Brief:
What is wanted is an exact copy of the lines from the top of the listing through the line containing "25.8 Å^3 | - |".

Records to use:
| Compound | Space group | Theory | Result | experiment |
|---|---|---|---|---|
| CrRuIr2 | Pmm2 | r²SCAN | bulk modulus 291 GPa | - |
| VMoPd4 | Pmmm | r²SCAN | stiffness matrix element C44 124 GPa; stiffness matrix element C55 54.9 GPa; stiffness matrix element C66 130 GPa | - |
| Li2AgUCl8 | P-1 | r2SCAN+U | net magnetic moment μ 0.08 μB/atom | - |
| Ti2VPt | Ama2 | r²SCAN | average atomic basin volume of titanium from Bader analysis 11.0 Å^3; average atomic basin volume of vanadium from Bader analysis 13.0 Å^3; average atomic basin volume of platinum from Bader analysis 25.8 Å^3 | - |
| NiSn2F6 | P-3 | r2SCAN+U+rVV10 | CBM effective mass 4.70 m_e | - |
| CuV3O8 | P-1 | HSE06 | largest sphere-integrated V moment magnitude 0.76 Bohr magnetons; largest sphere-integrated Cu moment magnitude 0.74 Bohr magnetons | - |
| C4H8CuN2O6 | P2_1/c | r2SCAN+U+rVV10 | maximum spin moment within an atomic sphere 0.73 Bohr magnetons; average spin splitting in the highest 1 eV of occupied states 0.014 eV; mean spin splitting ⟨ΔE_s⟩ of the empty bands (lowest 1 eV) 0.002 eV; energy of the most stable non-altermagnetic spin configuration with respect to the most stable altermagnetic one 0.0 meV per magnetic atom | - |
| LaSc2Pt2 | I4/mmm | r²SCAN | V_zz(La) 6.51 ×10²¹ V/m²; η_Q(La) 0.00; La quadrupolar coupling magnitude 32.4 MHz; highest nuclear quadrupole resonance frequency of lanthanum 6.95 MHz; V_zz(Sc) 1.57 ×10²¹ V/m²; η_Q(Sc) 0.00 | - |
| LaRhIr | Imma | r²SCAN | unscreened intraband plasma energy 3.10 eV; smallest principal Drude plasma energy ħω_p 3.02 eV; ħω of the lowest plasmon 10.78 eV; −ε′/ε″ (633 nm) 0.44; solar absorptance of an opaque sample 36 %; visible light transmission (VLT) through a 10 nm film 20 % | - |
| Ni2Fe3Sn(PO4)6 | R3 | r2SCAN+U | spontaneous magnetization 0.50 T; degree of spin polarisation at the Fermi energy 40 % | - |
| PbTeO4 | C2/c | r²SCAN | stiffness matrix element C11 212 GPa; stiffness matrix element C12 45.8 GPa; stiffness matrix element C13 65.5 GPa; stiffness matrix element C22 172 GPa; stiffness matrix element C23 72.0 GPa; stiffness matrix element C33 151 GPa | - |
| Pr2(C2O4)3·6H2O | P-1 | r2SCAN+rVV10 | a-axis hole effective mass 1.5 m_e | - |
| CoAsO4 | Imma | r2SCAN+U shifted to the HSE06 gap | index of refraction along a at a wavelength of 589 nm 2.18; RI at 589 nm (along b) 2.12; refractive index n_c at 589 nm 2.15 | - |
| Hf2MoZn | P4/mmm | r²SCAN | ε′(633 nm) 5.9; imaginary part of the dielectric constant at a wavelength of 633 nm 15 | - |
| TaRuOsAl | F-43m | r²SCAN | ⟨q_Bader⟩(Ta) 1.50 e; ⟨q_Bader⟩(Ru) -1.33 e; ⟨q_Bader⟩(Os) -2.23 e; ⟨q_Bader⟩(Al) 2.05 e | - |
| La12Co5Zn | Immm | r²SCAN | La 5d orbital occupancy per atom 2.4; occupied La 5d band centre relative to E_F -1.47 eV; La 4f orbital occupancy per atom 0.2; occupied La 4f band centre relative to E_F -1.22 eV; Co 3d orbital occupancy per atom 7.9; occupied Co 3d band centre relative to E_F -1.70 eV | - |
| NiRh5Al4 | P4/mmm | r²SCAN | maximum ρλ over the transport axes 33.5 ×10⁻¹⁶ Ω m²; degree of transport spin polarisation 35 % | - |
| ScGaAl | P6_3/mmc | r²SCAN | Ga quadrupolar coupling magnitude 18.6 MHz; highest nuclear quadrupole resonance frequency of gallium 9.31 MHz; V_zz(Al) 1.95 ×10²¹ V/m²; η_Q(Al) 0.00; Al quadrupolar coupling magnitude 6.91 MHz; highest nuclear quadrupole resonance frequency of aluminum 2.07 MHz | - |
| SrAl2O4 | P6_122 | HSE06 | calculated minimum direct energy gap 5.67 eV; calculated band gap in the presence of spin-orbit coupling 5.67 eV | SrAl2O4 (P21): optical gap 6.5 eV (onset of fundamental absorption in VUV spectra), band gap 6.5 eV |
| ZnTe6O13 | R-3 | r²SCAN | electronic band gap at the r2SCAN level without SOC 3.50 eV | - |
| CaRh2In9 | P6/mmm | r²SCAN | ⟨q_Bader⟩(Ca) 1.42 e; ⟨q_Bader⟩(Rh) -0.98 e; ⟨q_Bader⟩(In) 0.06 e | - |
| Hf2ZrBi | P21/m | r²SCAN | Hf 5d orbital occupancy per atom 3.1; occupied Hf 5d band centre relative to E_F -1.79 eV; Zr 4d orbital occupancy per atom 3.1; occupied Zr 4d band centre relative to E_F -1.87 eV; Bi 6s orbital occupancy per atom 1.6; occupied Bi 6s band centre relative to E_F -11.97 eV | - |
| BaAuZn2Al | I4mm | r²SCAN | Ba 5p orbital occupancy per atom 6.0; occupied Ba 5p band centre relative to E_F -13.54 eV; Au 5d orbital occupancy per atom 9.8; occupied Au 5d band centre relative to E_F -4.78 eV; Zn 3d orbital occupancy per atom 10; occupied Zn 3d band centre relative to E_F -7.42 eV | - |
| C12H8O3 | P-1 | r2SCAN+rVV10 | CBM effective mass 2.00 m_e | - |
| Th2B2C3 | Pnnm | r²SCAN | maximum ρλ over the transport axes 124 ×10⁻¹⁶ Ω m² | - |
| NiFe2(PO4)2 | P2_1/c | r2SCAN+U | c-axis hole mass m_h,c 28 m_e | - |
| Ag3CuIn4Te8 | P-4 | r2SCAN+rVV10 | Ag 4d orbital occupancy per atom 9.9; occupied Ag 4d band center relative to the valence band maximum -3.98 eV; Cu 3d orbital occupancy per atom 9.8; occupied Cu 3d band center relative to the valence band maximum -2.00 eV; In 5s orbital occupancy per atom 1.1; occupied In 5s band center relative to the valence band maximum -6.28 eV | - |
| CaLaRh5As2 | P4/mmm | r²SCAN | hyperbolic bandwidth 0.00 eV; mean imaginary part of the interband dielectric function from 800 to 2500 nm 39 | - |
| CoFeRhS4 | P4122 | r²SCAN | ⟨q_Bader⟩(Co) 0.87 e; ⟨q_Bader⟩(Fe) 1.31 e; ⟨q_Bader⟩(Rh) 0.62 e; ⟨q_Bader⟩(S) -0.70 e | - |
| BaSrAgZn | Amm2 | r²SCAN | bulk modulus 23 GPa | - |
| C10H16ClCuN4S2 | C2/c | r2SCAN+rVV10 | m_h at 6° to [001] 17 m_e; hole effective mass along b 32 m_e | - |
| YTiPd6 | P4/mmm | r²SCAN | CIELAB lightness L* 81; CIE 1976 a* coordinate 5; b* coordinate in CIELAB colour space 4; C* (CIELAB color) 7 | - |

Formula & Symmetry & Case & Theory & Remark & Result \\
\hline
CHNH* dissociation into CH* and NH* on Rh(111) & - & - & harmonic transition-state theory on r²SCAN+rVV10//rev-vdW-DF2 & the same calculation in rev-vdW-DF2 missed its lab check on barriers; the slab's lower magnetic state isn't used & log10 of the forward rate constant in s⁻¹ (200 °C) 2.7; log10 of the forward rate constant in s⁻¹ (300 °C) 4.5; log10 of the forward rate constant in s⁻¹ (400 °C) 5.8; log10 of the backward rate constant in s⁻¹ (300 °C, per site at unit coverages) -2.0 \\
SiF4 adsorbed on bare amorphous InGaZnO4 & - & coverage 0.86 per nm², intact & RPBE-D3//r²SCAN+rVV10 & not checked against measurements; one small patch, and a learned potential made the glass & adsorption energy (negative if bound) -0.91 eV \\
amorphous SiO2 with 4.1 OH per nm² & - & O atom (in a molecule with no bond to the surface; bonded to C; one of 2 alike) of intact adsorbed RuCpEt(CO)2, coverage 0.69 per nm² & r²SCAN+rVV10 & one small patch, and a learned potential made the glass; the surface is metastable, as it has a lower form & bond length O-C 1.15 Å; height above the adsorbate-free surface's top heavy atom -2.9 Å \\
gas-phase reaction RhH(PF3)4 → Rh(PF3)4 + H & - & - & a collision-limit estimate on r²SCAN-D4//PBE0-D3(BJ) with Lindemann falloff & not checked against measurements & log10 of an upper bound on the rate constant in s⁻¹ (300 °C, in 100 Pa of N2) -10.4 \\
beta-Ga2O3 & C2/m, No. 12 & silicon-hydrogen pair (Si_{Ga}–H_{i}), charge 0, at a 4-fold site of Ga, C1 symmetry, local vibrational mode: the 3rd highest of 5, a bend or wag of H across its bonds to Si and Ga & DFT-r2SCAN & - & isotope shift of the harmonic wavenumber (D in place of the defect's H) -306.8 cm-1; harmonic H/D wavenumber ratio (D in place of the defect's H) 1.342 \\
the reaction SiCl2OC(CH3)(CHC(CH3)(O))* → SiClOC(CH3)(CHC(CH3)(O))* + Cl* on Si-terminated MnP-type RhSi(011) (axes b < a < c) & - & - & rev-vdW-DF2 & - & Si-Cl distance in the transition state (breaking bond) 2.37 Å; magnitude of the transition state's imaginary frequency (rigid slab) 46 cm-1; net Bader charge on the adsorbate in the transition state -1.46 e; zero-point correction to the forward barrier -0.02 eV \\
reaction P2* → 2 P* on Ni-terminated δ-Ni2Si(100) (axes b < a < c) & - & - & r²SCAN+rVV10//rev-vdW-DF2 & not checked against measurements; the surface itself rearranges & reaction energy (each species adsorbed separately) -0.53 eV \\
SiH2I2_ads on molybdenum (111) & - & - & optB88-vdW//rev-vdW-DF2 & the same calculation in rev-vdW-DF2 missed its lab check on binding energies; some starts fell apart, so it may be short-lived & harmonic free energy of adsorption at 10 Pa (200 °C) -0.13 eV; harmonic free energy of adsorption at 10 Pa (300 °C) 0.12 eV; harmonic free energy of adsorption at 10 Pa (400 °C) 0.36 eV \\
tetragonal P42/nmc phase of ZrO2 in which yttrium replaces 12.5% of the cations, filling consecutive cation planes normal to the polar phase's b axis one at a time, and 3.12% of the oxygen atoms are removed for charge balance & - & Zr28Y4O62 supercell, cell shape and volume relaxed to zero stress & DFT-HSE06 & the tetragonal cell is distorted, and is tetragonal only on average & mean optical permittivity 4.56 \\
gaseous In(NMe2) & - & name: (dimethylamido)indium & PBE0-D3(BJ)//ωB97X-D3(BJ) & not checked against measurements; more diffuse functions might bind the anion more & adiabatic electron affinity 0.23 eV; anion vertical detachment energy 0.22 eV \\
Si nitride Si-N scission by HF (Si(NHSiH3)2F-NHSiH3 cluster, aqueous phase) & - & associative pathway, 3 additional explicit waters, etchant concentration 1 mol/L & ωB97M-V/SMD//B3LYP-D4 & this method missed its lab check; ωB97M-V's Si-N barriers are far below those from measured etch rates & Gibbs energy barrier at 25 °C (largest rise from the reactants or any minimum reached first) 48.0 kJ/mol; log10 of the Eyring rate per bond in s⁻¹ (25 °C, 1 mol/L of etchant) 4.4; log10 of the second-order Eyring rate constant per bond in L mol⁻¹ s⁻¹ (25 °C, dilute limit) 4.4 \\
NbOI2-structured monolayer NbOBr2 & - & in a form with no polar shift, on its own relaxed lattice & DFT-PBEsol & not checked against measurements & energy relative to the polar form 9.32 meV per 8-atom cell \\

Answer box:
| Compound | Space group | Theory | Result | experiment |
|---|---|---|---|---|
| CrRuIr2 | Pmm2 | r²SCAN | bulk modulus 291 GPa | - |
| VMoPd4 | Pmmm | r²SCAN | stiffness matrix element C44 124 GPa; stiffness matrix element C55 54.9 GPa; stiffness matrix element C66 130 GPa | - |
| Li2AgUCl8 | P-1 | r2SCAN+U | net magnetic moment μ 0.08 μB/atom | - |
| Ti2VPt | Ama2 | r²SCAN | average atomic basin volume of titanium from Bader analysis 11.0 Å^3; average atomic basin volume of vanadium from Bader analysis 13.0 Å^3; average atomic basin volume of platinum from Bader analysis 25.8 Å^3 | - |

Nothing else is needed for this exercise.